While all programmers work with time, the work of a Data Engineer especially involves working with timestamps in the database. Some tasks commonly done by data engineers include reporting, logging, and tracking the arrival time of events.
I am going to talk about some of the work that will be involved in the transition. Also, I will discuss strategies that I have seen used to handle time changes for scheduling and reporting.
Goodbye Backwards Compatibility
It is considered best practice to store timestamps in UTC format in the database. One benefit is that the UTC time zone does not have DST changes.
If you stored your timestamps in a local timezone like Pacific Time (e.g. America/Los_Angeles) then permanent DST will break your backwards compatibility. All of the timestamps that are stored in PST are no longer valid. As PST will no longer exist as a valid time zone. If you wanted to map them to the present day equivalent you would need to add one hour and change the timezone info.
Committing such a change would be a major pain. The timestamp would likely be spread out across several different tables and stored in files inside an object store like S3. Changing the value everywhere without breaking anything would be near-impossible.
The only thing that makes sense to me would be to gradually age out the old data. A team could migrate to UTC this year and start collecting records with clean timestamps. Then they can set a retention policy and delete the old data with the dirty timestamps. Hopefully they can do this before the execution of the change in 2023.
Goodbye Scheduling Pain
In our current system, the twice-a-year hour change causes issues with scheduling and orchestration. As an example, let’s take a popular open source workflow management tool for scheduling like Apache Airflow. Airflow runs on UTC time, and uses UTC timestamps exclusively in its data model.
We often have reports that are meant to be delivered by a specific time in a local time zone. For example, we want to see a summary of yesterday’s performance at 0800 PT. The job that delivers the report is being run at a specific time in UTC. So when there is an hour change, the report is now running at the wrong time.
There are two solutions to this problem, the simple solution is to manually change the
schedule_interval twice a year. Move it up one hour in March, and back one hour in November. Another solution is to write a script to change the schedules automatically. This solution ends up being surprisingly time consuming.
There is a similar problem when it comes to running scripts that aggregate data from the previous calendar day. It is common to run reporting scripts at around midnight for a local US time zone. Because we want to process yesterday’s data for reporting as soon as yesterday is over. Since reporting is typically grouped by calendar day.
What makes this scenario more complicated than the above is these aggregation scripts have several upstream and downstream dependencies. A single change to scheduling can have a chain reaction causing other scripts to change their time as well.
Hello Job Security
In all reality this problem will be easy to fix for most companies that are using servers connected to the public internet and running the latest version of their open source software. For example, running
apt upgrade would patch all the software to include the new timezone information.
Somewhere out there is old enterprise software with datetime libraries that were developed in-house back in the 80s or 90s. Doing a major version update on a forty year old software library may require a total rewrite of the code itself.
Such a task would need to be done by specialists with a very strong understanding of the code.
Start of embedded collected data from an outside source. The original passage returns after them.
Computed values

formula & symmetry & theory & result \\
\hline
monoclinic Ca3InN3 & P2_1/c & r2SCAN & minimum In–N interatomic distance 2.11 angstrom; minimum Ca–N interatomic distance 2.33 angstrom \\
orthorhombic K3LiPb2Sn2 & Cmcm & r2SCAN & minimum Li–Pb interatomic distance 2.94 angstrom; shortest Sn–Sn distance 3.02 angstrom; minimum K–Pb interatomic distance 3.51 angstrom \\
monoclinic BaPt2SnSb & P2_1/m & r2SCAN & minimum Pt–Sb interatomic distance 2.71 angstrom; minimum Pt–Sn interatomic distance 2.72 angstrom; minimum Ba–Pt interatomic distance 3.21 angstrom \\
triclinic Ba6Mg11F34 & P-1 & r2SCAN & minimum Mg–F interatomic distance 1.93 angstrom; minimum Ba–F interatomic distance 2.59 angstrom \\
Sr2La3NpN6 & C2/m & r2SCAN & minimum Np–N interatomic distance 2.23 angstrom; minimum La–N interatomic distance 2.42 angstrom; minimum Sr–N interatomic distance 2.71 angstrom \\
monoclinic TiMo5 & C2/m & r2SCAN & shortest Mo–Mo distance 2.69 angstrom; minimum Ti–Mo interatomic distance 2.72 angstrom \\
BaMgIrIn2 & P4/mmm & r2SCAN & minimum Mg–Ir interatomic distance 2.56 angstrom; minimum Ir–In interatomic distance 2.59 angstrom; minimum Ba–In interatomic distance 3.64 angstrom \\
monoclinic Ta3PtN & P2_1/m & r2SCAN & minimum Ta–N interatomic distance 2.14 angstrom; minimum Ta–Pt interatomic distance 2.75 angstrom \\
monoclinic Na3LuF7 & Cm & r2SCAN & minimum Lu–F interatomic distance 2.12 angstrom; minimum Na–F interatomic distance 2.24 angstrom \\
rhombohedral Ti8C5 & R-3m & r2SCAN & minimum Ti–C interatomic distance 2.07 angstrom \\
Sr2Pt6GeSi & C2/m & r2SCAN & minimum Pt–Si interatomic distance 2.41 angstrom; minimum Pt–Ge interatomic distance 2.48 angstrom; minimum Sr–Pt interatomic distance 3.10 angstrom \\
orthorhombic RhSbO4 & Pnc2 & r2SCAN & minimum Sb–O interatomic distance 1.98 angstrom; minimum Rh–O interatomic distance 2.01 angstrom \\
cubic V6GeSb & Pm-3 & r2SCAN & shortest V–V distance 2.32 angstrom; minimum V–Ge interatomic distance 2.68 angstrom; minimum V–Sb interatomic distance 2.72 angstrom \\
rhombohedral Na2ScInBr6 & R3 & r²SCAN+rVV10 & minimum Sc–Br interatomic distance 2.64 angstrom; minimum Na–Br interatomic distance 2.89 angstrom; minimum In–Br interatomic distance 3.10 angstrom \\
monoclinic Cr2(PO4)I & P2_1/c & r²SCAN+U & minimum P–O interatomic distance 1.49 angstrom; minimum Cr–O interatomic distance 1.96 angstrom; minimum Cr–I interatomic distance 2.85 angstrom \\
monoclinic Cu2Au3Zn2 & C2/m & r2SCAN & shortest Cu–Cu distance 2.54 angstrom; minimum Au–Zn interatomic distance 2.56 angstrom; minimum Cu–Au interatomic distance 2.60 angstrom \\
cubic HfNi4Zn & F-43m & r2SCAN & shortest Ni–Ni distance 2.35 angstrom; minimum Hf–Ni interatomic distance 2.77 angstrom; minimum Ni–Zn interatomic distance 2.77 angstrom \\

Surely some COBOL programmers who have been kept on retainer will be happy to hear about this change.
The fact that the US decided to go with DST permanently is a somewhat existential problem. For much of human history, solar noon has been defined as the time of day when the sun is highest in the sky based on a sundial. Now we are saying that noon is actually one hour after solar noon.
Just kidding, all times are made up so who cares. I definitely prefer DST because it gives me more daylight hours after I finish working for the day. I also noticed more people in my neighborhood walking outside at times that would have been dark before DST.
While there will be work involved in the transition, in the long run this should reduce work for programmers. The bi-annual time change has always been a risk that creates unnecessary issues and complexity.